## WHAT IS EXPECTED
Your response should reproduce every line of the entries that contains the word "axes".

[Stored data entries]

Computed values

Formula; Space group; Theory; Average distance between Na and its 8 nearest neighbours [Å]; Average distance between K and its 8 nearest neighbours [Å]
ordered K0.5Na0.5CN; C2/c; r²SCAN; 2.766; 3.027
compound	symmetry	functional	lowest optical phonon at the zone centre (negative if imaginary) [cm⁻¹]
intermetallic BaPdIn	C2/m	PET-OMat-S (machine-learned potential)	44.61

Calculated properties

| crystal | space group | method | result | experimental value |
|---|---|---|---|---|
| La3Pd4Ag4 | Immm | HSE06 | volume per atom 22.3 Å3/atom | - |
| SrC2-II | - | PBEsol | ρ 3.312 g/cm³; avg. NN distance rNN 1.749 Å; unit-cell edge length a 6.953 Å; unit-cell edge length b 4.372 Å; lattice parameter c 7.728 Å; conventional unit-cell parameter β 107.7 deg | a = 7.045, b = 4.468, c = 7.684 Å (powder X-ray diffraction, on the paper's own axes); SrC2 (I4/mmm): density 3.19 g/cm³ (pycnometry) |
When orthorhombic SrK₂TeI₂ (Ibam) is calculated with r²SCAN+rVV10, the heat of formation is -1.8 eV atom⁻¹.
We ran r²SCAN+U on cubic calcium vanadium oxide (Ca₆VO₈) (Fm3̄m) (remark: the magnetic order is undecided) and found that its net magnetization is 0.1 Bohr magnetons per atom.
When monoclinic Sb₂OSe₂ (C2/m) is calculated with r²SCAN+D4, the volume per atom is 24 Å3/atom.
We ran r²SCAN on a neutral Y vacancy in CaY7Ag2GeSi6As3 (R3m) and found that its change in net spin moment caused by a single vacancy is 0.00 μB.
We ran GGA-PBEsol on trigonal Sn₆HgPbCa₂₀As₆Se₁₈ (P3̄1m) and found that its mass density is 4.62 g/cm^3 and its energy relative to competing phases is 36 meV atom⁻¹.
We ran r²SCAN on the (110) facet of monoclinic Zn₄PS₂Br (Pc) and found that its surface energy per unit area is 0.4 J m⁻².
When Si11C13 (P63cm) is calculated with HSE, the net magnetization is 0.0 Bohr magnetons per atom.
We ran r²SCAN on LuB (Cmcm) and found that its net magnetization is 0.0 Bohr magnetons per atom.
Computed values

monoclinic HfO2 (space group P21/c, No. 14), interstitial Rh atom, net spin 1 μB at charge +2 and 0 μB at charge +1 | HSE06 (remark: such barriers missed their lab check, and real ones can be far lower) | classical capture barrier from the configuration-coordinate curves (electron capture at charge +2) 1.52 eV | Marcus capture barrier (electron capture at charge +2) 1.74 eV
beta-Si3N4 (space group P63/m), Rh on Si's site, net spin 0 μB at charge -3 and 1 μB at charge -4 | HSE06 (remark: one charge is never the lowest (negative U); the spin is unsure; an unsure charge correction; such barriers missed their lab check, and real ones can be far lower) | classical capture barrier from the configuration-coordinate curves (electron capture at charge -3) 0.01 eV | Marcus capture barrier (electron capture at charge -3) 0.00 eV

formula  symmetry  system  functional  remark  computed bandgap [eV]  experiment
Fe$_{2}$Cu$_{3}$MnGe$_{6}$  #12  -  r2SCAN  -  0.00  -
ScNiP  Pnma  -  WC  -  0.00  -
MoTa$_{2}$Ti$_{6}$(11$\bar{2}$0) surface  #147  7.8 Å film  HSE06  -  0.00  -
BaSrMgAs2  Cmc21  (100) surface, 4.5 Å film  HSE06  -  1.46  -
GaZnPdRu(110) surface  #216  4.2 Å film  r2SCAN  -  0.00  -
Co$_{2}$SrN$_{2}$(100) surface  #140  6.0 Å film  HISS  -  1.03  -
Sn$_{2}$AgNi$_{3}$Sb(010) surface  #8  8.2 Å film  PBEsol+DMFT  -  0.00  -
Rh$_{2}$Ti  -  slab model of the (010) surface, about 12 Å thick, with Ta for the outermost Ti  HSE06  -  0.00  -
BiIn$_{2}$Ni$_{2}$  #156  -  HSE06  -  0.00  -
Zr$_{3}$HfO$_{8}$  #6  -  r²SCANh  -  4.37  -
GaAlZn$_{2}$Ag$_{2}$Se$_{6}$  #1  -  HSE06  -  1.31  -
BiLaO$_{3}$  #148  -  HSE03  -  3.78  -
MnK$_{2}$GeF$_{6}$(10$\bar{1}$0) surface  #148  3.5 Å film  HSE12  -  5.19  -
ZnHgCdS$_{3}$  #4  -  HISS  -  2.31  -
HgBeS$_{2}$(11$\bar{2}$0) surface  #160  7.5 Å film  r²SCAN+D4  -  1.97  -
InZnNiPd(110) surface  #216  8.7 Å film  PBEsol  -  0.00  -
CuAu(110) surface  #221  10.8 Å film  r²SCAN+SOC  -  0.00  -
SrB$_{6}$(110) surface  #221  11.8 Å film  r2SCAN  -  0.00  bulk SrB6 (cubic hexaboride (CaB6 type), Pm-3m): band gap = 1.0 eV (20 K, ARPES)
MnMg$_{3}$O$_{4}$(100) surface  #139  6.4 Å film  r2SCAN  not the ground state  0.64  -
Ru$_{3}$Nb$_{2}$TaGeSi$_{2}$  #38  -  N12  -  0.00  -
V8W  I4/mmm  -  r2SCAN  -  0.00  -
TaZr$_{3}$N$_{2}$(010) surface  #63  11.0 Å film  r²SCAN+D3(BJ)-ATM  -  0.00  -
PdTa$_{5}$  #123  -  HISS+SOC  -  0.00  -
MnCu2In  Fm-3m  (110) surface, 6.5 Å film  HSE06  -  0.00  -
ScSH  P-6m2  (11-20) surface, 8.7 Å film  r2SCAN  -  1.87  -
Zr2Ni2Ag  P4/mbm  -  HSE03  -  0.00  -
Ni3Cu5  Cmmm  -  HSE06  -  0.00  -
Mn$_{2}$TaHf(110) surface  #123  6.5 Å film  BEEF-vdW  -  0.00  -
MgBa$_{2}$F$_{6}$  -  slab model of the (100) surface, about 8 Å thick (on the ordered crystal's own axes), with H for the outermost F  HISS  -  4.71  -
CuNaF$_{3}$(001) surface  #62  5.4 Å film  PBEsol+DMFT  -  5.13  -
PtLa$_{2}$As$_{2}$(10$\bar{1}$0) surface  #194  15.0 Å film  r2SCAN  -  0.00  -
Ba$_{2}$CdAsBi(110) surface  #36  9.1 Å film  LDA  -  0.67  -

## REPLY TO THE EXERCISE
| SrC2-II | - | PBEsol | ρ 3.312 g/cm³; avg. NN distance rNN 1.749 Å; unit-cell edge length a 6.953 Å; unit-cell edge length b 4.372 Å; lattice parameter c 7.728 Å; conventional unit-cell parameter β 107.7 deg | a = 7.045, b = 4.468, c = 7.684 Å (powder X-ray diffraction, on the paper's own axes); SrC2 (I4/mmm): density 3.19 g/cm³ (pycnometry) |
MgBa$_{2}$F$_{6}$  -  slab model of the (100) surface, about 8 Å thick (on the ordered crystal's own axes), with H for the outermost F  HISS  -  4.71  -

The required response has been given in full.